| || |
Automate comparison of lacs of xml files
I have a requirement where i need to compare lacs of xml files in the range of 3,00,000 to 10,00,000 with corresponding pairs.
Please provide your suggestions on which tool / setup / OS would be the best way to achieve it.
I have a working model ready with me with Excel VBA which compares it and reports it out in excel but thats being used for 100-200 files.
I want to know if VBA can scale up to take this load or else the bottom would be my questions:
1. which tool to use which can scale up to compare lacs of files
2. Speed is not a constraint, even if it takes a day as long as it can scale up, be stable and report it out
3. Reporting mechanism (i have excel reporting in place, dont know if that would survive)
Every xml node in each file needs to be reported, we have around 60 nodes per file
I can manipulate excel to report across different sheets/ different files etc but dont know if thats a good approach
Also if i need to test this, whats the best way to generate a source of 3,00,000 pairs of source and destination files thats something burning inside my head again
Please provide your suggestions on the same
Few options that I could think of:
1. If you already have a Excel Macro code which does it for 200 file pairs, then you can possible divide the 3 lacs files into group and use the same script. Assuming your macro code generates the reports in the format which you actually need.
2. XML comparison can be done in various ways, depending on how you would like to compare. Like will the case of the elements value matter, will you support threshold comparison, if duplicate node elements fine, does child order matter and so on and so forth.
There are several readymade tools/technologies that does XML compare like BeyondCompare, Araxis, Microsoft's XMLDiff Tool, Java and other programming language has API's to work on XML which you can use to parse and compare them.
1. With regards to point number 1 , i can try that out but before i do had the following questions in mind:
a. Is there a way to generate such a huge volume of files in 2 folders in the 1st place for testing
b. Any speed up tricks in excel i should keep in mind, i feel this might take days with a single threaded approach using excel
2. For point number 2, i am not worried about logic since we already have what business expects off us and we have it signed off
Real concern over excel is:
1. How much time it would take for the report to generate (my 100 files takes around 25 minutes with no performance stuff added)
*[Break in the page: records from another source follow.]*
Relaxed crystal structures

ZrOSe (P213), relaxed in HSE06:
{"group": "P2_13", "cell": {"a": 5.821}, "sites": [["Zr", "4a", 0.0782, 0.0782, 0.0782], ["O", "4a", 0.6501, 0.6501, 0.6501], ["Se", "4a", 0.342, 0.342, 0.342]]}

LaSnO (P-3m1), relaxed in HSE06:
{"group": "P-3m1", "cell": {"a": 4.042, "c": 10.057}, "sites": [["La", "2d", "1/3", "2/3", 0.3463], ["O", "2d", "1/3", "2/3", 0.5826], ["Sn", "2d", "1/3", "2/3", 0.9183]]}

LaCO (C2/m), relaxed in HSE06:
{"group": "C2/m", "cell": {"a": 7.057, "b": 3.995, "c": 7.344, "beta": 95.34}, "sites": [["La", "4i", 0.1838, 0, 0.2068], ["C", "4i", 0.4605, 0, 0.5724], ["O", "4i", 0.1527, 0, 0.8797]]}

InOF (Fddd), relaxed in HSE06:
{"group": "Fddd", "origin": 2, "cell": {"a": 7.069, "b": 8.383, "c": 10.21}, "sites": [["In", "16f", 0.125, 0.4247, 0.125], ["O", "16g", 0.125, 0.125, 0.4885], ["F", "16c", 0, 0, 0]]}

InOF (Pmn21), relaxed in HSE06:
{"group": "Pmn2_1", "cell": {"a": 3.389, "b": 4.817, "c": 5.042}, "sites": [["In", "2a", 0, 0.7928, 0], ["O", "2a", 0, 0.0641, 0.3164], ["F", "2a", 0, 0.4392, 0.7181]]}

Sr2(O2)F2 (C2/m), relaxed in HSE06:
{"group": "C2/m", "cell": {"a": 6.457, "b": 4.439, "c": 6.548, "beta": 93.83}, "sites": [["Sr", "4i", 0.1974, 0, 0.7605], ["O", "4g", 0, 0.3349, 0], ["F", "4i", 0.1838, 0, 0.3754]]}
Relaxed structures from a DFT study of Rh on Ru's site at the basal ⟨a⟩ edge dislocation in Ru (P63/mmc)

They can include metastable forms and reference structures, such as a clean host or a free molecule. Learned potentials proposed many of the starting structures, and made any amorphous part.

The defect in the dipole's cell (RhRu743), relaxed in PBEsol with the first 500 atoms held:
744
Lattice="41.8698 0 0 0.0729 25.5336 2.3305 0 0 9.3219" pbc="T T T"
Ru 9.901 5.577 0.554
Ru 4.471 1.298 0.74
Ru 15.733 1.311 0.733
Ru 7.262 1.406 0.698
Ru 10.095 1.443 0.69
Ru 12.938 1.419 0.696
Ru 4.173 5.471 0.749
Ru 16.022 5.474 0.738
Ru 7.103 5.578 0.681
Ru 13.245 5.621 0.669
Ru 24.102 0.865 0.804
Ru 21.319 1.009 0.784
Ru 1.676 1.15 0.764
Ru 18.534 1.159 0.763
Ru 29.698 4.915 0.788
Ru 32.416 4.92 0.789
Ru 26.981 4.971 0.786
Ru 35.134 4.976 0.785
Ru 24.264 5.072 0.781
Ru 37.849 5.077 0.781
Ru 21.541 5.201 0.775
Ru 40.57 5.202 0.775
Ru 1.43 5.335 0.768
Ru 18.815 5.339 0.767
Ru 8.628 3.496 1.405
Ru 11.547 3.532 1.365
Ru 0.19 3.17 1.537
Ru 20.036 3.173 1.536
Ru 2.963 3.311 1.514
Ru 17.249 3.324 1.504
Ru 5.788 3.47 1.456
Ru 14.428 3.473 1.461
Ru 31.063 7.032 1.546
Ru 25.691 7.139 1.548
Ru 28.376 7.061 1.546
Ru 33.751 7.065 1.547
Ru 36.436 7.144 1.549
Ru 25.809 11.398 1.529
Ru 23.187 11.537 1.545
Ru 23.345 15.846 1.531
Ru 25.554 2.906 1.566
Ru 22.799 3.031 1.552
Ru 23.013 7.254 1.551
Ru 39.115 7.257 1.551
Ru 20.35 7.39 1.56
Ru 41.782 7.389 1.557
Ru 2.553 7.53 1.575
Ru 17.712 7.539 1.58
Ru 5.15 7.698 1.622
Ru 15.136 7.723 1.636
Ru 20.576 11.691 1.563
Ru 41.578 11.687 1.561
Ru 2.316 11.837 1.58
Ru 17.971 11.848 1.583
Ru 4.92 11.984 1.602
Ru 15.368 11.998 1.605
Ru 7.533 12.089 1.621
Ru 10.146 12.115 1.636
Ru 12.755 12.094 1.623
Ru 20.738 16.004 1.55
Ru 18.112 16.15 1.561
Ru 4.835 16.262 1.568
Ru 7.493 16.35 1.574
Ru 15.468 16.273 1.569
Ru 10.153 16.38 1.577
Ru 12.812 16.356 1.575
Ru 7.663 7.888 1.708
Ru 12.62 7.874 1.74
Ru 10.159 7.818 1.769
Ru 11.422 5.6 2.842
Ru 8.68 5.588 2.918
Ru 8.665 1.425 3.028
Ru 11.523 1.447 3.008
Ru 14.332 1.374 3.049
Ru 5.598 5.536 3.048
Ru 25.491 0.802 3.143
Ru 22.711 0.936 3.125
Ru 19.927 1.083 3.104
Ru 3.072 1.224 3.084
Ru 17.135 1.235 3.081
Ru 5.876 1.366 3.051
Ru 28.34 4.937 3.118
Ru 31.057 4.91 3.119
Ru 25.622 5.018 3.114
Ru 36.492 5.023 3.114
Ru 22.904 5.135 3.109
Ru 39.209 5.138 3.109
Ru 0.062 5.268 3.103
Ru 20.179 5.269 3.102
Ru 2.804 5.402 3.094
Ru 17.424 5.408 3.087
Ru 14.637 5.551 3.055
Ru 28.409 9.181 3.082
Ru 31.069 9.156 3.08
Ru 33.728 9.185 3.083
Ru 25.753 9.265 3.088
Ru 36.386 9.271 3.089
Ru 23.11 9.389 3.096
Ru 39.031 9.393 3.096
Ru 20.483 9.535 3.108
Ru 41.662 9.532 3.106
Ru 2.405 9.682 3.123
Ru 17.877 9.694 3.126
Ru 23.251 13.691 3.074
Ru 20.646 13.848 3.094
Ru 2.259 13.991 3.11
Ru 18.035 14.002 3.112
Ru 4.883 14.128 3.126
Ru 15.413 14.139 3.127
Ru 7.516 14.218 3.138
Ru 12.781 14.225 3.141
Ru 10.149 14.255 3.145
Ru 23.505 17.998 3.076
Ru 20.871 18.149 3.099
Ru 18.208 18.285 3.106
Ru 4.784 18.389 3.108
Ru 15.529 18.399 3.109
Ru 7.47 18.469 3.11
Ru 10.157 18.503 3.111
Ru 12.845 18.476 3.11
Ru 21.185 22.365 3.122
Ru 18.419 22.509 3.104
Ru 4.67 22.621 3.091
Ru 15.664 22.633 3.09
Ru 7.418 22.709 3.08
Ru 10.166 22.745 3.076
Ru 12.916 22.717 3.08
Ru 4.992 9.849 3.151
Ru 15.295 9.866 3.158
Ru 7.577 9.971 3.202
Ru 10.145 9.992 3.228
Ru 12.716 9.982 3.209
Ru 10.095 3.496 3.707
Ru 12.965 3.523 3.729
Ru 4.374 3.387 3.818
Ru 15.847 3.402 3.819
Ru 7.219 3.535 3.766
Ru 6.004 24.78 3.836
Ru 14.339 24.794 3.835
Ru 8.776 24.852 3.818
Ru 11.563 24.857 3.816
Ru 26.929 2.857 3.902
Ru 24.178 2.965 3.89
Ru 21.42 3.101 3.875
Ru 40.679 3.101 3.876
Ru 1.574 3.241 3.858
Ru 18.645 3.248 3.851
Ru 29.719 7.038 3.877
Ru 32.407 7.041 3.877
Ru 27.032 7.095 3.877
Ru 35.094 7.098 3.878
Ru 24.351 7.192 3.88
Ru 37.776 7.198 3.88
Ru 21.679 7.32 3.885
Ru 40.451 7.322 3.884
Ru 1.236 7.458 3.894
Ru 19.028 7.463 3.896
Ru 3.858 7.61 3.922
Ru 16.419 7.627 3.931
Ru 27.124 11.348 3.852
Ru 24.496 11.463 3.868
Ru 21.881 11.614 3.884
Ru 1.012 11.762 3.901
Ru 19.273 11.769 3.903
Ru 3.618 11.914 3.922
Ru 16.671 11.926 3.925
Ru 6.225 12.043 3.942
Ru 14.065 12.057 3.946
Ru 22.046 15.927 3.871
Ru 19.427 16.079 3.886
Ru 3.511 16.205 3.895
Ru 16.792 16.215 3.895
Ru 6.163 16.311 3.901
Ru 14.141 16.321 3.902
Ru 8.823 16.374 3.906
Ru 11.482 16.376 3.906
Ru 22.414 20.2 3.89
Ru 19.677 20.339 3.882
Ru 3.369 20.455 3.876
Ru 16.955 20.466 3.876
Ru 6.086 20.557 3.871
Ru 8.803 20.618 3.868
Ru 11.521 20.618 3.868
Ru 14.239 20.567 3.871
Ru 22.684 24.381 3.895
Ru 19.899 24.53 3.872
Ru 3.228 24.663 3.855
Ru 17.116 24.674 3.852
Ru 6.408 7.809 3.983
Ru 13.884 7.835 4.021
Ru 8.841 12.116 3.961
Ru 11.449 12.112 3.962
Ru 8.9 7.882 4.086
Ru 11.399 7.853 4.086
Ru 10.269 5.571 5.209
Ru 13.051 5.58 5.301
Ru 21.319 1.009 5.445
Ru 1.677 1.151 5.426
Ru 18.533 1.158 5.423
Ru 4.471 1.296 5.399
Ru 15.732 1.314 5.398
Ru 7.263 1.408 5.362
Ru 10.099 1.441 5.35
Ru 12.938 1.415 5.354
Ru 29.699 4.918 5.45
Ru 32.417 4.917 5.449
Ru 26.981 4.971 5.446
Ru 35.133 4.976 5.447
Ru 24.264 5.072 5.442
Ru 37.85 5.078 5.442
Ru 21.542 5.2 5.436
Ru 40.57 5.203 5.437
Ru 1.424 5.335 5.429
Ru 18.805 5.34 5.428
Ru 4.2 5.466 5.408
Ru 16.055 5.485 5.403
Ru 6.974 5.611 5.356
Ru 27.08 9.217 5.416
Ru 29.738 9.161 5.411
Ru 32.398 9.161 5.412
Ru 35.058 9.222 5.416
Ru 24.429 9.324 5.422
Ru 37.711 9.328 5.423
Ru 21.794 9.461 5.431
Ru 40.349 9.462 5.431
Ru 1.101 9.605 5.444
Ru 19.177 9.613 5.447
Ru 24.552 13.614 5.393
Ru 21.949 13.77 5.415
Ru 19.341 13.926 5.434
Ru 3.57 14.062 5.449
Ru 22.193 18.076 5.422
Ru 19.542 18.219 5.433
Ru 3.444 18.335 5.437
Ru 16.87 18.346 5.438
Ru 6.126 18.435 5.439
Ru 14.188 18.442 5.44
Ru 8.813 18.493 5.441
Ru 11.502 18.498 5.441
Ru 19.799 22.439 5.442
Ru 3.295 22.563 5.428
Ru 17.041 22.574 5.428
Ru 6.044 22.671 5.416
Ru 8.793 22.734 5.408
Ru 11.54 22.739 5.406
Ru 14.29 22.681 5.415
Ru 24.102 0.865 5.465
Ru 3.703 9.761 5.466
Ru 16.585 9.782 5.469
Ru 6.28 9.925 5.505
Ru 14.003 9.938 5.516
Ru 16.725 14.076 5.45
Ru 6.198 14.183 5.463
Ru 8.833 14.246 5.474
Ru 14.098 14.19 5.466
Ru 11.465 14.251 5.474
Ru 22.573 22.291 5.466
Ru 8.864 9.995 5.552
Ru 11.425 9.997 5.553
Ru 8.654 3.524 6.037
Ru 5.778 3.46 6.131
Ru 11.563 3.492 6.06
Ru 14.411 3.491 6.104
Ru 10.173 24.868 6.145
Ru 25.555 2.905 6.227
Ru 22.8 3.03 6.213
Ru 0.189 3.17 6.199
Ru 20.034 3.174 6.195
Ru 2.968 3.313 6.171
Ru 17.253 3.323 6.17
Ru 31.063 7.032 6.207
Ru 25.691 7.139 6.209
Ru 28.375 7.061 6.207
Ru 33.75 7.065 6.208
Ru 36.436 7.144 6.209
Ru 23.013 7.254 6.212
Ru 39.115 7.258 6.212
Ru 20.35 7.39 6.219
Ru 41.782 7.389 6.219
Ru 2.556 7.528 6.234
Ru 17.717 7.541 6.242
Ru 25.809 11.4 6.19
Ru 23.187 11.538 6.206
Ru 20.576 11.691 6.224
Ru 41.578 11.687 6.222
Ru 2.316 11.837 6.241
Ru 17.971 11.849 6.244
Ru 23.345 15.846 6.192
Ru 20.739 16.005 6.21
Ru 18.112 16.15 6.222
Ru 4.835 16.262 6.229
Ru 7.493 16.349 6.235
Ru 15.468 16.273 6.23
Ru 10.152 16.38 6.238
Ru 12.812 16.356 6.235
Ru 21.04 20.27 6.215
Ru 18.316 20.404 6.209
Ru 4.727 20.509 6.204
Ru 15.597 20.52 6.204
Ru 7.445 20.594 6.2
Ru 10.162 20.626 6.198
Ru 12.879 20.6 6.2
Ru 24.083 24.305 6.236
Ru 21.291 24.456 6.213
Ru 18.507 24.604 6.193
Ru 4.617 24.726 6.174
Ru 15.727 24.736 6.174
Ru 7.388 24.823 6.159
Ru 12.949 24.831 6.153
Ru 5.148 7.696 6.282
Ru 15.139 7.734 6.302
Ru 4.92 11.984 6.263
Ru 15.369 11.998 6.266
Ru 7.533 12.088 6.28
Ru 10.145 12.115 6.297
Ru 12.755 12.094 6.286
Ru 10.139 7.82 6.431
Ru 7.669 7.877 6.381
Ru 12.633 7.89 6.387
Ru 8.727 5.606 7.514
Ru 11.46 5.591 7.553
Ru 3.073 1.223 7.745
Ru 17.135 1.237 7.741
Ru 5.872 1.363 7.715
Ru 8.673 1.441 7.674
Ru 11.529 1.432 7.689
Ru 14.325 1.382 7.705
Ru 5.578 5.539 7.727
Ru 14.614 5.551 7.693
Ru 28.409 9.181 7.743
Ru 31.068 9.156 7.74
Ru 33.728 9.184 7.744
Ru 25.753 9.266 7.749
Ru 23.251 13.691 7.735
Ru 23.509 18.001 7.739
Ru 7.418 22.709 7.742
Ru 10.167 22.744 7.737
Ru 12.915 22.716 7.74
Ru 25.493 0.8 7.807
Ru 22.712 0.935 7.785
Ru 19.926 1.083 7.765
Ru 28.34 4.937 7.779
Ru 31.057 4.91 7.78
Ru 25.622 5.018 7.775
Ru 36.492 5.023 7.775
Ru 22.904 5.135 7.77
Ru 39.209 5.138 7.77
Ru 0.06 5.268 7.764
Ru 20.178 5.269 7.763
Ru 2.807 5.401 7.752
Ru 17.427 5.41 7.752
Ru 36.386 9.271 7.75
Ru 23.109 9.389 7.757
Ru 39.031 9.393 7.757
Ru 20.483 9.535 7.768
Ru 41.662 9.532 7.768
Ru 2.405 9.682 7.783
Ru 17.878 9.694 7.788
Ru 4.992 9.846 7.812
Ru 15.296 9.871 7.82
Ru 20.646 13.849 7.755
Ru 2.259 13.991 7.771
Ru 18.035 14.002 7.772
Ru 4.883 14.127 7.786
Ru 15.413 14.14 7.789
Ru 7.516 14.219 7.8
Ru 12.781 14.225 7.801
Ru 10.149 14.255 7.806
Ru 20.871 18.149 7.758
Ru 18.207 18.285 7.767
Ru 4.785 18.389 7.769
Ru 15.53 18.399 7.77
Ru 7.469 18.47 7.771
Ru 10.158 18.503 7.772
Ru 12.845 18.476 7.771
Ru 21.182 22.366 7.782
Ru 18.419 22.508 7.765
Ru 4.671 22.622 7.751
Ru 15.664 22.633 7.752
Ru 7.572 9.978 7.861
Ru 10.147 9.992 7.889
Ru 12.711 9.979 7.872
Ru 7.233 3.523 8.403
Ru 10.09 3.501 8.373
Ru 12.978 3.547 8.415
Ru 21.419 3.101 8.536
Ru 40.678 3.101 8.538
Ru 1.576 3.241 8.517
Ru 18.647 3.249 8.515
Ru 4.365 3.387 8.488
Ru 15.836 3.402 8.469
Ru 29.719 7.039 8.538
Ru 32.407 7.04 8.538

2. Will excel even open up once i put say 10,00,000 rows of data in Sheet1, use total 20 sheets and move on to the next Workbook
Whats the maximum load one has seen for excel files
10,00,000 X 20 = Total rows of data i am expecting
Can i put these in 20 worksheets in 1 WorkBook and feel safe of being able to retrieve this data?
Excel maximum limit is 65,536 rows by 256 columns. Could work with straight .csv format though.
You'd definitely want to be doing this with a "real" programming language like Java not VBA.
Thanks sure m gonna try porting the vb code to java
Excel 2007 has 10,48,000 something rows
I think Excel also increased the columns.
What is a lac?
I hear it used as a term for a monetary unit. Are you using it the same way here?
Ohhhh Kevin 10 lacs (becomes a million...)
A very frequently used monetary unit in india...apologies, if it created any confusion
My friends from India use the word. I never knew it meant 100,000.
Yes, thats perfect Kevin